WORK REQUIRED. In the blog post about coincidences, how long was the barista course that the writer took?

PROVIDED PASSAGE.
--------------------------------

And thus we fall further down the rabbit hole.
I’ve mentioned before about my potential insanity when it comes to the imagination crossing over into real life. I can’t remember if I mentioned the roll this plays in books. I probably have.
Anyway, I recently started reading a book that has a few key points in the beginning that are very similar to things that happened in someone’s life. I won’t mention them here (even though I’m dying to) just in case this gets through. I have the same name here as my twitter so it’s possible. Anyway, these few things made me think ‘Is this really them or is this just my brain seeing more connections and jumping to conclusions?’
This used to happen a lot when I was reading books. I’d see my characters in other books. Eventually I put this down to popular stories being repeated, popular characters people can identify with. So then is this just me regurgitating the mainstream ideas? Or are they somehow ingrained in our psyche?
The next questions is ‘does it even matter?’ It doesn’t really but the fact that my brain notices certain connections and links them as more than coincidence get’s very frustrating. It happens a lot in ‘real life’ too especially with people I’ve seen walking on the street…especially with attractive people <.< As an example, I was walking in the city today. I say and attractive guy crossing the street. I had thought he was going in a different direction but two seconds later he was sitting on a bench on the way to my destination. I get to where I’m going. Go up. Wait around for 10 minutes and what do you know? He comes through the elevator and sits where I had been sitting. This can be extremely awkward when I’ve made passing eye contact with this person.
Or like when I did this short 2 day barista course. First the only seat for an attractive guy to sit in is next to me. Whether because of me or because he’s just that way he fidgets like crazy. While handing in out paper work I stand in line next to a bout and thing ‘huh, he’s not to bad’. The next day he has the practice coffee machine next to mine and we’re paired together for the ‘customer’ exercise.
And that’s just three examples. Call me paranoid but it shits me. It really does. It’s like a carrot in front of a donkey. It happens with regular people but not as much.
Aaaaanyway, I’ve gotten off track. There’s no doubt that my brain has developed ways to accentuate these coincidence. The questions are:
– is this just my brain entertaining itself in fantasy
– is my brain right in thinking that these are more than coincidences? signs?

--------------------------------

DATASET EXCERPTS.
Relaxed surfaces of AsFrRb2 (Fm-3m)

Miller indices refer to the conventional cell with roughly a = 8.6 Å. A slab's termination, or an adsorbate's site, needn't be the most stable one. Unless it was free, the lattice is the bulk crystal's, which may come from another functional.

A (100) slab (8 As, 8 Fr and 16 Rb atoms), relaxed in r2SCAN with the first 20 atoms held:
32
Lattice="8.6579 0 0 0 8.6579 0 0 0 34.0158" pbc="T T F"
Rb 2.164 2.164 12.679
Rb 6.493 2.164 12.679
Rb 2.164 6.493 12.679
Rb 6.493 6.493 12.679
Fr 0 0 14.843
As 4.329 0 14.843
As 0 4.329 14.843
Fr 4.329 4.329 14.843
Rb 2.164 2.164 17.008
Rb 6.493 2.164 17.008
Rb 2.164 6.493 17.008
Rb 6.493 6.493 17.008
As 0 0 19.172
Fr 4.329 0 19.172
Fr 0 4.329 19.172
As 4.329 4.329 19.172
Rb 2.164 2.164 21.337
Rb 6.493 2.164 21.337
Rb 2.164 6.493 21.337
Rb 6.493 6.493 21.337
Rb 2.164 2.164 8.914
Rb 2.164 6.493 8.914
Fr 5.697 0 9.229
Fr 7.289 4.329 9.229
As 0.103 0 10.666
As 4.226 4.329 10.666
As 4.432 0 23.35
As 8.555 4.329 23.35
Fr 1.368 0 24.787
Fr 2.96 4.329 24.787
Rb 6.493 2.164 25.101
Rb 6.493 6.493 25.101

A (100) slab (4 As, 4 Fr and 8 Rb atoms), relaxed in r2SCAN with the first 8 atoms held:
16
Lattice="6.1221 0 0 0 6.1221 0 0 0 31.8514" pbc="T T F"
Rb 3.061 0 12.679
Rb 0 3.061 12.679
As 0 0 14.843
Fr 3.061 3.061 14.843
Rb 3.061 0 17.008
Rb 0 3.061 17.008
Fr 0 0 19.172
As 3.061 3.061 19.172
Rb 3.061 0 8.105
Rb 0 3.061 8.105
As 3.061 3.061 10.381
Fr 0 0 10.67
Rb 3.061 0 21.504
Rb 0 3.061 21.504
As 0 0 23.131
Fr 3.061 3.061 24.402

A (311) slab (12 As, 12 Fr and 24 Rb atoms), relaxed in r2SCAN with the first 22 atoms held:
48
Lattice="10.6037 0 0 3.5346 11.7229 0 0 0 32.3628" pbc="T T F"
Rb 7.069 1.066 12.918
Rb 8.836 6.927 12.918
Fr 3.535 2.131 13.571
Fr 5.302 7.993 13.571
Rb 10.604 3.197 14.224
Rb 12.371 9.059 14.224
As 7.069 4.263 14.876
As 8.836 10.124 14.876
Rb 3.535 5.329 15.529
Rb 5.302 11.19 15.529
Fr 8.836 0.533 16.181
Fr 10.604 6.394 16.181
Rb 5.302 1.599 16.834
Rb 7.069 7.46 16.834
As 1.767 2.664 17.487
As 3.535 8.526 17.487
Rb 8.836 3.73 18.139
Rb 10.604 9.591 18.139
Fr 5.302 4.796 18.792
Fr 7.069 10.657 18.792
Rb 0 0 19.444
Rb 1.767 5.861 19.444
Fr 5.679 4.612 7.731
Rb 7.699 10.498 7.859
Fr 10.122 5.723 9.205
Rb 8.799 1.193 9.547
As 5.348 1.483 9.839
As 7.157 7.594 9.847
Rb 2.086 2.723 10.244
Rb 3.722 8.35 10.15
Fr 10.433 9.627 10.935
Rb 6.824 10.732 11.53
Rb 5.744 4.697 11.605
As 1.886 5.907 12.268
As 14.1 11.66 12.332
As 8.875 6.99 20.031
As 6.951 1.021 20.095
Rb 3.093 2.231 20.758
Rb 5.547 7.918 20.833
Fr 12.542 9.023 21.428
Rb 6.75 4.204 22.119
Rb 8.649 10.3 22.212
As 3.489 5.444 22.524
As 5.214 11.056 22.516
Rb 10.641 5.734 22.815
Fr 9.318 1.205 23.158
Rb 4.672 8.152 24.504
Fr 3.158 2.315 24.631

A (331) slab (7 As, 7 Fr and 14 Rb atoms), relaxed in r2SCAN with the first 10 atoms held:
28
Lattice="6.1221 0 0 3.061 13.3427 0 0 0 30.1073" pbc="T T F"
Rb 3.061 11.938 12.819
As 6.122 9.831 13.316
Rb 3.061 7.725 13.812
Fr 6.122 5.618 14.309
Rb 3.061 3.511 14.805
As 6.122 1.404 15.302
Rb 6.122 12.64 15.798
Fr 3.061 10.534 16.295
Rb 6.122 8.427 16.792
As 3.061 6.32 17.288
Rb 6.124 12.283 7.878
Fr 6.122 4.567 8.492
Rb 3.061 2.351 8.99
As 6.122 0.292 9.38
Fr 3.064 9.703 9.93
Rb 6.124 7.304 11.02
As 3.063 5.145 11.101
Rb 6.122 2.753 11.947
Fr 3.061 0.177 11.992
Rb 6.122 4.052 17.62
Fr 3.06 2.492 18.865
Rb 3.06 13.292 18.893
As 6.118 11.092 18.974
Rb 3.055 9.314 19.858
Fr 6.109 6.417 20.371
As 6.117 2.69 21.118
Rb 6.123 13.004 21.747
Rb 3.054 3.535 22.743

A (331) slab (7 As, 7 Fr and 14 Rb atoms), relaxed in r2SCAN with the first 10 atoms held:
28
Lattice="6.1221 0 0 3.061 13.3427 0 0 0 30.1073" pbc="T T F"
Rb 3.061 11.938 12.819
As 6.122 9.831 13.316
Rb 3.061 7.725 13.812
Fr 6.122 5.618 14.309
Rb 3.061 3.511 14.805
As 6.122 1.404 15.302
Rb 6.122 12.64 15.798
Fr 3.061 10.534 16.295
Rb 6.122 8.427 16.792
As 3.061 6.32 17.288
Rb 6.124 12.305 7.819
Fr 6.121 4.591 8.508
Rb 3.061 2.365 8.984
As 6.123 0.299 9.375
Fr 3.063 9.767 9.846
Rb 6.123 7.329 11.02
As 3.061 5.107 11.16
Rb 6.122 2.751 11.949
Fr 3.062 0.171 11.969
Rb 6.121 4.054 17.618
Fr 3.058 2.488 18.85
Rb 3.061 13.293 18.892
As 6.121 11.09 18.982
Rb 3.059 9.313 19.861
Fr 6.114 6.414 20.373
As 6.116 2.689 21.113
Rb 6.128 13.013 21.748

--------------------------------

RESULT OF THE TASK. 2 days.